=== Work to complete ===
Check these statements against the scrambled egg muffin recipe below, answering yes or no for each and quoting the words that decide it: (a) paper or silicone liners can be used without oil; (b) the muffins can be prepared in advance; (c) the mushrooms are left whole.

=== Source text ===
-------------------------
Quick and healthy appetizer idea for parties. Scrambled egg muffins with sauteed leek, mushrooms asparagus and parmesan cheese.
I am crazy about egg muffins lately and I make them often at my home. Enjoy these healthy cups that you can make in less than 20 minutes with products that you buy often. This recipe is great for appetizer when you have any party or brunch at home.
Before making my egg muffin cups I looked at my fridge and I’ve noticed lots of leek sitting in there. I thought right away that it will be great to use leek. However, first I wanted to make my leek a little softer by sauteing for 10 minutes with other veggies like asparagus and mushrooms.
Basically, what I thought will be perfect for scrambled egg muffins I just add it. If you see any ingredients in your fridge going bad use them quickly for your muffin cups. I hate wasting food so I always try to use all products that I buy.
One fact about this scrambled egg muffins is they love to STICK to the muffin pan. So my suggestion is to oil muffin pan a lot. I mean a lot… Also, paper liners or silicone liners might be used. However, still oil these liners. I actually wasted my muffin pan by not oiling enough so now I need new muffin pan. But that’s ok I use it a lot in my kitchen for my baked goodies so it will be probably used often.
Anyway, scrambled egg muffins are also perfect for breakfast. You can make them ahead and enjoy them throughout the week. I bet when you make them it will not be easy to stop at only one:)
Scrambled Egg Muffins
Healthy scrambled egg muffins with leek, asparagus, mushrooms and parmesan cheese.
- 1 Tbsp. avocado oil
- 1 cup leek, chopped
- 15 asparagus spears, cut into smaller pieces
- 4 large mushrooms, shredded
- 10 eggs
- 1/4 cup milk
- 1/3 cup parmesan cheese
- salt and pepper
Preheat oven to 350 F. Prepare muffin pan and oil very well or use silicone liners or paper liners. Oil liners too. You don't want muffins to stick to the pan or liners.
In a saucepan heat the avocado oil. Add leek, asparagus and mushrooms. Sautee for 10 minutes. Mix often.
In a medium bowl whisk eggs, add milk, sauteed veggies and parmesan cheese. Season with salt and pepper.
Bake muffins for 20 minutes.
-------------------------
=== Provided material ===

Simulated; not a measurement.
{"formula": "Co2MnSn", "space_group": "Fm-3m", "property": "relaxed structure and ground state", "method": {"name": "PBE", "program": "VASP 6.6.1", "in_general": "The crystal is relaxed with density functional theory in VASP, a plane-wave PAW code, using PBE, a GGA functional, with spin. DFT starts from a learned potential's guess (PET-MAD or PET-OMat) where that lies near the starting structure, and from the starting structure too where the guess goes far. A few collinear magnetic orders are tried wherever a moment survives, and the relaxation keeps the starting symmetry unless such an order lowers it. All this is at 0 K, for perfectly ordered crystals, without zero-point energy, spin–orbit coupling, a Hubbard U or long-range dispersion forces. VASP gives the energies, forces and stresses, and our own optimiser moves the atoms and the cell, with the stress corrected for the finite cutoff."}, "structure": {"cell": {"a": 5.989}, "sites": [["Co", "8c", 0.25, 0.25, 0.25], ["Mn", "4a", 0, 0, 0], ["Sn", "4b", 0.5, 0.5, 0.5]], "relaxed_in": "PBE", "starting_structure": "a measured one from the Crystallography Open Database", "before_relaxation": {"space_group": "Fm-3m", "cell": {"a": 6.01}, "sites": [["Co", "8c", 0.25, 0.25, 0.25], ["Mn", "4a", 0, 0, 0], ["Sn", "4b", 0.5, 0.5, 0.5]]}}, "values": {"volume_Å3_per_atom": 13.43, "density_g_per_cm3": 9.01, "formation_energy_eV_per_atom": -0.086, "band_gap_eV": 0.0, "magnetic_order": "ferromagnetic", "net_spin_moment_μB_per_formula_unit": 5.04, "largest_atomic_spin_moment_μB": 3.16}, "measured": ["Measured at an unlisted temperature: a = 6.010 Å (Monatshefte für Chemie 107, 977, 1976; COD 1525316). The relaxed volume is 1.0% smaller."], "notes_on_the_results": {"notes": ["Relaxed Co₂MnSn: space group Fm-3m, 4 atoms in the primitive cell, 13.43 Å³ per atom, 9.01 g/cm³", "Neighbours: Co has 4 Mn at 2.59 Å, 4 Sn at 2.59 Å and 6 Co at 2.99 Å. Mn has 8 Co at 2.59 Å and 6 Sn at 2.99 Å. Sn has 8 Co at 2.59 Å and 6 Mn at 2.99 Å.", "Formation energy: −0.086 eV per atom, from ferromagnetic hcp Co (space group P6_3/mmc), α-Mn (space group I-43m, taken as ferrimagnetic, unlike the real metal) and grey Sn (space group Fd-3m).", "Magnetism: ferromagnetic, with a net moment of 5.04 μB per formula unit (μ₀M = 1.093 T). The moments within atomic spheres, whose radii are about 0.4 of each atom's shortest bond and so grow with it, are Co 0.99, Mn 3.16, Sn −0.04 μB.", "This is the lowest state found from eight collinear starts. On the structure relaxed from parallel spins, rougher runs with fewer k-points give the states these energies in meV per Co or Mn atom, by the share of Mn–Mn pairs that are opposed: parallel, 0; half at 4.23 Å and 2/3 at 5.99 Å, +104; half at 4.23 Å and all at 5.99 Å, +123; 2/3 at 4.23 Å and none at 5.99 Å, +127. With each relaxed and with the full k-points, the best other state of short period lies 111 meV per Co or Mn atom higher. An order that turns over less often, as with two layers up and two down, or unevenly, as with one spin in four, lies closer to parallel spins, at +104 meV per Co or Mn atom in the rougher runs, but isn't counted as the best other state. The list leaves out further states, from +149 up.", "Band gap (PBE): none, so it is a metal. The density of states at the Fermi level, averaged over about 0.1 eV, is 0.34 per eV per atom. Its spin polarisation is 77%, in favour of the majority spin. It isn't a half-metal: the minority spin has a gap of 0.42 eV, but the Fermi level lies 0.17 eV below it."]}, "run_times": {"this_calculation": ["VASP, PBE single point, 12 runs (spin-polarised): from 15 s (4 atoms, 5×5×5 k-mesh, light settings) to 5.4 min (4 atoms, 432 k-points, light settings) on 16 vCPUs, summing to 18 min.", "VASP, PBE single point (16 atoms, 108 k-points, spin-polarised, light settings): 2.9 min on 32 vCPUs (Intel Xeon).", "The learned potential PET-OMat, finite-difference Hessian to precondition DFT's relaxation, 9 runs: from 8 s to 14 s (both of those: 8 atoms) on 4 vCPUs, summing to 1.7 min.", "VASP, PBE relaxation, 9 runs (spin-polarised): from 26 s (4 atoms, 7×7×7 k-mesh, 2 steps) to 12 min (8 atoms, 245 k-points, 8 steps) on 16 vCPUs, summing to 40 min.", "VASP, PBE single point with band energies (4 atoms, 2,000 k-points, bands at 89 k-points, spin-polarised): 2.4 min on 16 vCPUs (AMD EPYC).", "Together these used 18 vCPU-hours."]}}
-------------------------
=== Reply ===
(a) No: "Oil liners too."
(b) Yes: "You can make them ahead and enjoy them throughout the week."
(c) No: "4 large mushrooms, shredded"